If we follow the solution presented in the video, how do we know we can let 2ab<=k1 * a^2 + k2 * b^2 where k1 = k2 + k3 = k4 + k5 = k6 and there will be some positive k's that satisfy this? Also once we generate those 3 inequalities that build to the thing we are trying to get with M in it, we also know that for all a and b and positive k1 and k2, 2sqrt(k1k2)ab <= k1a^2 + k2b^2. I get this expression and how we got it, but why does the sqrt(k1k2) now have to be 1 to match the above 2ab<=k1 * a^2 + k2 * b^2? Is this because they are both tight bounds so they must be equal?
thanks
The original question is the following:
(ZIML Varsity Feb 2018) Find the smallest $M$ such that the inequality \[ 2ab + 3bc + 2cd \leq M(a^2+b^2+c^2+d^2) \] holds for all groups of real numbers $a,b,c,d$.

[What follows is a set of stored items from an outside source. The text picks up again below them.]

Machine-learning estimates for materials that may not exist (not simulated directly):

We ran ML-r2SCAN on Ca3Ti on amorphous ZrO2 (remark: a learned potential made the glass) and found that its unrelaxed work of separation is 3.68 J m⁻².

We ran ML-r2SCAN on crystalline VWN$_2$ on a HfO$_2$ substrate, with 4.5 interfacial O atoms per nm² (remark: a learned potential made the glass) and found that its unrelaxed work of separation is 3.82 J m⁻².

When PtNb on a ZrO$_2$ substrate is calculated with ML-r2SCAN (remark: a learned potential made the glass), the unrelaxed work of separation is 3.13 J m⁻².

We ran ML-r2SCAN on crystalline Cu$_3$Ni on an Al$_2$O$_3$ substrate, with 4.5 interfacial O atoms per nm² (remark: a learned potential made the glass) and found that its unrelaxed work of separation is 2.09 J m⁻².

When Hf$_3$Ir on a ZrO$_2$ substrate is calculated with ML-r2SCAN (remark: a learned potential made the glass), the unrelaxed work of separation is 4.26 J m⁻².

When Y3Ga on amorphous HfO2 with 7 O/nm² between them is calculated with ML-r2SCAN (remark: a learned potential made the glass), the unrelaxed work of separation is 3.64 J m⁻².

When Hf$_3$Lu on a SiO$_2$ substrate is calculated with ML-r2SCAN (remark: a learned potential made the glass), the unrelaxed work of separation is 3.29 J m⁻².

We ran ML-r2SCAN on largely disordered Ti$_3$Sc on a SiO$_2$ substrate (remark: a learned potential made the glass) and found that its unrelaxed work of separation is 4.04 J m⁻².

When Ti$_3$Co on a HfSiO$_4$ substrate is calculated with ML-r2SCAN (remark: a learned potential made the glass), the unrelaxed work of separation is 2.86 J m⁻².

When Sb$_3$Hf on an Al$_2$O$_3$ substrate is calculated with ML-r2SCAN (remark: a learned potential made the glass), the unrelaxed work of separation is 0.57 J m⁻².

When largely disordered La on a HfSiO$_4$ substrate, with 4.5 interfacial O atoms per nm² is calculated with ML-r2SCAN (remark: a learned potential made the glass), the unrelaxed work of separation is 3.05 J m⁻².

When Rh$_3$Fe on a HfO$_2$ substrate is calculated with ML-r2SCAN (remark: a learned potential made the glass), the unrelaxed work of separation is 1.76 J m⁻².

We ran ML-r2SCAN on Re on a HfO$_2$ substrate, with 7 interfacial O atoms per nm² (remark: a learned potential made the glass) and found that its unrelaxed work of separation is 2.40 J m⁻².

When AgTa on a ZrO$_2$ substrate is calculated with ML-r2SCAN (remark: a learned potential made the glass), the unrelaxed work of separation is 1.04 J m⁻².

We ran ML-r2SCAN on Nb$_3$Hf on a ZrO$_2$ substrate (remark: a learned potential made the glass) and found that its unrelaxed work of separation is 3.68 J m⁻².

We ran ML-r2SCAN on IrY on amorphous SiO2 (remark: a learned potential made the glass) and found that its unrelaxed work of separation is 1.94 J m⁻².

We ran ML-r2SCAN on Rh$_3$Zr on a ZrO$_2$ substrate (remark: a learned potential made the glass) and found that its unrelaxed work of separation is 2.75 J m⁻².

When crystalline Zr3Os on amorphous ZrO2 is calculated with ML-r2SCAN (remark: a learned potential made the glass), the unrelaxed work of separation is 4.27 J m⁻².

When Ta3Mo on amorphous Al2O3 is calculated with ML-r2SCAN (remark: a learned potential made the glass), the unrelaxed work of separation is 2.92 J m⁻².

We ran ML-r2SCAN on crystalline HfGaMg$_2$ on a HfO$_2$ substrate (remark: a learned potential made the glass) and found that its unrelaxed work of separation is 2.67 J m⁻².

We ran ML-r2SCAN on crystalline HfW on an Al$_2$O$_3$ substrate (remark: a learned potential made the glass) and found that its unrelaxed work of separation is 3.88 J m⁻².

We ran ML-r2SCAN on Zr$_3$Zn on a ZrO$_2$ substrate (remark: a learned potential made the glass) and found that its unrelaxed work of separation is 3.79 J m⁻².

When V$_3$Pt on an Al$_2$O$_3$ substrate, with 7 interfacial O atoms per nm² is calculated with ML-r2SCAN (remark: a learned potential made the glass), the unrelaxed work of separation is 2.05 J m⁻².

We ran ML-r2SCAN on crystalline W$_3$VN$_4$ on an Al$_2$O$_3$ substrate, with 2 interfacial O atoms per nm² (remark: a learned potential made the glass) and found that its unrelaxed work of separation is 2.44 J m⁻².

When HfTl on amorphous HfO2 with 2 O/nm² between them is calculated with ML-r2SCAN (remark: a learned potential made the glass), the unrelaxed work of separation is 2.90 J m⁻².

We ran ML-r2SCAN on CoTa on an Al$_2$O$_3$ substrate (remark: a learned potential made the glass) and found that its unrelaxed work of separation is 2.57 J m⁻².

When crystalline MoCrC$_2$ on an Al$_2$O$_3$ substrate, with 2 interfacial O atoms per nm² is calculated with ML-r2SCAN (remark: a learned potential made the glass), the unrelaxed work of separation is 2.02 J m⁻².

We ran ML-r2SCAN on crystalline Zr3HfC4 on amorphous Al2O3 with 4.5 O/nm² between them (remark: a learned potential made the glass) and found that its unrelaxed work of separation is 2.58 J m⁻².

When crystalline Os3Bi on amorphous Al2O3 is calculated with ML-r2SCAN (remark: a learned potential made the glass), the unrelaxed work of separation is 0.45 J m⁻².

When HfCo on a SiO$_2$ substrate is calculated with ML-r2SCAN (remark: a learned potential made the glass), the unrelaxed work of separation is 2.39 J m⁻².

We ran ML-r2SCAN on Ag$_3$Al on an Al$_2$O$_3$ substrate (remark: a learned potential made the glass) and found that its unrelaxed work of separation is 0.89 J m⁻².

We ran ML-r2SCAN on Y$_3$Si on a HfO$_2$ substrate (remark: a learned potential made the glass) and found that its unrelaxed work of separation is 3.71 J m⁻².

# ML estimates for known or invented materials

We ran ML-r2SCAN+rVV10 on amorphous hafnium aluminum silicon oxide (Hf0.89Al0.06Si0.05O1.97) (remark: a learned potential made the glass) and found that its Young's modulus E is 148 GPa.
We ran ML-r2SCAN+rVV10 on amorphous tungsten silicon hafnium oxide (W0.63Si0.31Hf0.06O2.63) (remark: a learned potential made the glass) and found that its Young's modulus E is 41.8 GPa.
We ran ML-r2SCAN+rVV10 on amorphous Ta74Fe26 oxide (remark: a learned potential made the glass) and found that its Young's modulus E is 90 GPa.
When amorphous SiInLaON (21.1 at.% Si, 10.5 at.% In, 8.9 at.% La, 35.7 at.% O and 23.8 at.% N) is calculated with ML-r2SCAN+rVV10 (remark: a learned potential made the glass), the Young's modulus E is 107 GPa.
We ran ML-r2SCAN+rVV10 on amorphous lanthanum strontium hafnium oxide (La0.42Sr0.37Hf0.21O1.42) (remark: a learned potential made the glass) and found that its Young's modulus E is 73 GPa.
We ran ML-r2SCAN+rVV10 on amorphous Sb24Si32Se44 (remark: a learned potential made the glass) and found that its Young's modulus E is 24.5 GPa.
When amorphous Fe62Si19B11Nb8 is calculated with ML-r2SCAN (remark: a learned potential made the glass; the modulus is about 15% above a fully relaxed glass's), the Young's modulus E is 167 GPa.
We ran ML-r2SCAN on amorphous Ni-Co-B (26 at.% Co and 20 at.% B, balance Ni) (remark: a learned potential made the glass; the modulus is about 15% above a fully relaxed glass's) and found that its Young's modulus E is 146 GPa.
We ran ML-r2SCAN on amorphous W-Y (42 at.% Y, balance W) (remark: a learned potential made the glass; the modulus is about 15% above a fully relaxed glass's) and found that its Young's modulus E is 78 GPa.
When amorphous Si-Ge-Sn (22 at.% Ge and 7 at.% Sn, balance Si) is calculated with ML-r2SCAN+rVV10 (remark: a learned potential made the glass), the Young's modulus E is 94 GPa.
When amorphous indium silicon oxide (In0.67Si0.33O1.665) is calculated with ML-r2SCAN+rVV10 (remark: a learned potential made the glass), the Young's modulus E is 93 GPa.
We ran ML-r2SCAN on amorphous Cu-Zr-Si (36 at.% Zr and 4 at.% Si, balance Cu) (remark: a learned potential made the glass; the modulus is about 15% above a fully relaxed glass's) and found that its Young's modulus E is 92 GPa.
When SiZrAlMgO$_x$N$_y$ glass (Si:Zr:Al:Mg = 67:17:9:7, O:N = 63:37) is calculated with ML-r2SCAN+rVV10 (remark: a learned potential made the glass), the Young's modulus E is 135 GPa.
We ran ML-r2SCAN+rVV10 on amorphous Ti70La23Ni7 oxide (remark: a learned potential made the glass) and found that its Young's modulus E is 110 GPa.
We ran ML-r2SCAN+rVV10 on amorphous hafnium tantalum aluminum oxide (Hf0.52Ta0.39Al0.09O2.15) (remark: a learned potential made the glass) and found that its Young's modulus E is 125 GPa.
When amorphous Si85Sc15 at 2.404 g/cm³ is calculated with ML-r2SCAN+rVV10 (remark: a learned potential made the glass), the Young's modulus E is 113 GPa.
We ran ML-r2SCAN+rVV10 on amorphous Ga-B-O (cation ratio Ga:B = 52:48) (remark: a learned potential made the glass) and found that its Young's modulus E is 74 GPa.
When amorphous Fe-B-W (34 at.% B and 6 at.% W, balance Fe) is calculated with ML-r2SCAN (remark: a learned potential made the glass; the modulus is about 15% above a fully relaxed glass's), the Young's modulus E is 217 GPa.
When amorphous Te-Sb-Se (10 at.% Sb and 3 at.% Se, balance Te) is calculated with ML-r2SCAN+rVV10 (remark: a learned potential made the glass), the Young's modulus E is 19.7 GPa.
We ran ML-r2SCAN+rVV10 on amorphous C63B26Al9H2 at 2.580 g/cm³ (remark: a learned potential made the glass) and found that its Young's modulus E is 311 GPa.
When amorphous bismuth niobium lanthanum oxide (Bi0.42Nb0.41La0.17O1.91) is calculated with ML-r2SCAN+rVV10 (remark: a learned potential made the glass), the Young's modulus E is 61 GPa.
When amorphous Al56Ti22Zr15Sr7 oxide is calculated with ML-r2SCAN+rVV10 (remark: a learned potential made the glass), the Young's modulus E is 131 GPa.
We ran ML-r2SCAN+rVV10 on amorphous LaAlON (27.6 at.% La, 15.5 at.% Al, 41.6 at.% O and 15.4 at.% N) (remark: a learned potential made the glass) and found that its Young's modulus E is 89 GPa.
When amorphous tin germanium indium oxide (Sn0.82Ge0.11In0.07O1.965) is calculated with ML-r2SCAN+rVV10 (remark: a learned potential made the glass), the Young's modulus E is 121 GPa.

Let me give a solution with more analysis. The inequality is symmetric in the variables $a$ and $d$ (so you can switch them without changing the inequality), and symmetric in $b$ and $c$. For any real numbers $a$ ad $b$ and $k\neq 0$, the following inequality is true, based on AM-GM:
\[ ka^2 + \frac{1}{k}b^2 \geq 2ab. \]Because of symmetry, we can have the following:
\[ kd^2 + \frac{1}{k}c^2 \geq 2cd. \]And based on AM-GM, we also have:
\[ \frac{3}{2}b^2 + \frac{3}{2}c^2 \geq 3bc. \]Adding these inequalities together, we get that the following is true for all $a,b,c,d,k$:
\[ ka^2 + \left(\frac{1}{k}+\frac{3}{2}\right)b^2 + \left(\frac{1}{k}+\frac{3}{2}\right)c^2 + kd^2 \geq 2ab + 3bc + 2cd. \]So far there is only one parameter $k$. In order to make all the coefficients equal, we just need:
\[ k = \frac{1}{k} + \frac{3}{2}. \]This has a positive solution $k=2$. Then, since the inequality holds for all $a,b,c,d$, and equality does hold when $b=c=2a=2d$, the value $M=2$ is the smallest possible value.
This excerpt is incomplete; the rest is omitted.